Alfonso V "the Magnanimous",
King of Aragon 1416-1458 and Naples, (1394-1458)
Born circa 1394
Died 27 June 1458
Married 12 June 1415 Valencia
Maria of Castile, daughter of Enrique III 'the Infirm',
King of Castile and Leon 1390-1406 and Catherine of
Lancaster
Born 14 November 1401 Segovia
Died 4 September 1458 Valencia
Child by (a) Margarita de Hijar, daughter of Juan Fernandez
de Hijar, 1.Duque de Hijar, 1.Duque de Aliaga and Catalina
de Beaumont
Children by (b) Giraldona Carlino
King of Aragon from 1416 after he had defeated Louis III of Naples,
Queen Joanna II of Naples adopted him in 1421. They quarrelled and, after
her death in 1435, Alfonso had to contest the throne of
Naples with a rival claimant, Rene of Anjou. In 1442 he defeated Rene
and remained in Naples for the rest of his life.
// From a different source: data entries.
Crystal record: MoWCoNi2Si4 (Cm)

This crystal was modelled from W2CoNi2Si4 (Imm2; itself made from NiSi2 by substitution) by replacing 50% of the W by Mo in an ordered pattern.

Method
Structure relaxed by r2SCAN in our DFT code. Relaxed separately: the hybrid HSE06 (our DFT code), PBEsol (our DFT code) and the machine-learned potential PET-OMat-S.

Computing times, on virtual CPUs of a shared AMD EPYC server
Method | k-points | One run
r2SCAN (our DFT code) | 9×9×9 | 2.4 min on 2 CPUs
PBEsol (our DFT code) | 9×9×9 | 3.2 min on 1 CPU
LAK (VASP) | 9×9×9 | not given
HSE06 (our DFT code) | 9×9×9 | 2.1 min on 12 CPUs
PET-OMat-S | n/a | under 1 s on 1 CPU
One run is the wall time to compute the 9-atom cell from scratch, at fixed geometry with those k-points, plus any analysis of its bands, orbitals and charges, which differs between methods.

The properties listed below are for a state with no moment on Co or Ni. HSE06 tends to make a metal's bands too wide and its moments too large, so a GGA is often nearer to measurement. The density of states is a broadened average over interpolated bands, and can be 20% or more from the value at the Fermi level itself.

Structure
Monoclinic, Cm (No. 8), with a = 13.377 Å, b = 3.687 Å, c = 5.580 Å, β = 114.6°
Si 2a (0.4996, 0, 0.737), 2a (0.5007, 0, 0.262), 2a (0.8338, 0, 0.079), 2a (0.8323, 0, 0.586)
Co 2a (0.3468, 0, 0.345)
Ni 2a (0.9838, 0, 0.982), 2a (0.6684, 0, 0.673)
Mo 2a (0.1670, 0, 0.385)
W 2a (0.1675, 0, 0.952)

Properties
Property | r2SCAN | HSE06 | PBEsol | PET-OMat-S
Formation energy (eV/atom) | −0.067 | −0.002 | −0.164 | −0.092
Volume per atom (Å³) | 13.89 | 13.76 | 13.77 | 14.20
Bulk modulus (GPa) | 195 | n/a | 196 | 175
Density of states within 0.4 eV of E_F (states/eV per atom) | 0.46 | 0.33 | 0.52 | n/a
Shear modulus (GPa) | 75 | n/a | 71 | 52
Debye temperature from elasticity (K) | 437 | n/a | 426 | 369

It has no band gap in r2SCAN. It has none in HSE06 either. VdW-DF2 in the program VASP disagrees on the volume per atom, giving 15.22 Å³.

Stability
At 0 K, PBEsol finds no imaginary vibration at the zone centre.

He earned his epithet of 'the Magnanimous' by refusing to be told even
the names of those involved in an abortive plot against him at the time
of his accession, so that they went unpunished. He was more interested
in his Italian realms of Naples and Sicily than in Aragon, where he left
his Queen, Maria of Castile, as Regent. She proved herself an able administrator,
but became estranged from the King after a fit of jealousy. Being childless
herself led her to cause his pregnant mistress, one of her own ladies-in-waiting,
to be strangled. Alfonso never forgave her or saw her again for the remaining
twenty-six years of their marriage, though strangely they died within a
few months of each other in 1458.
A leading figure of the early Renaissance, he favoured men of letters.
Also his devotion to the classics was such that a reading from Quintus
Curtius is said to have cured him of a severe illness.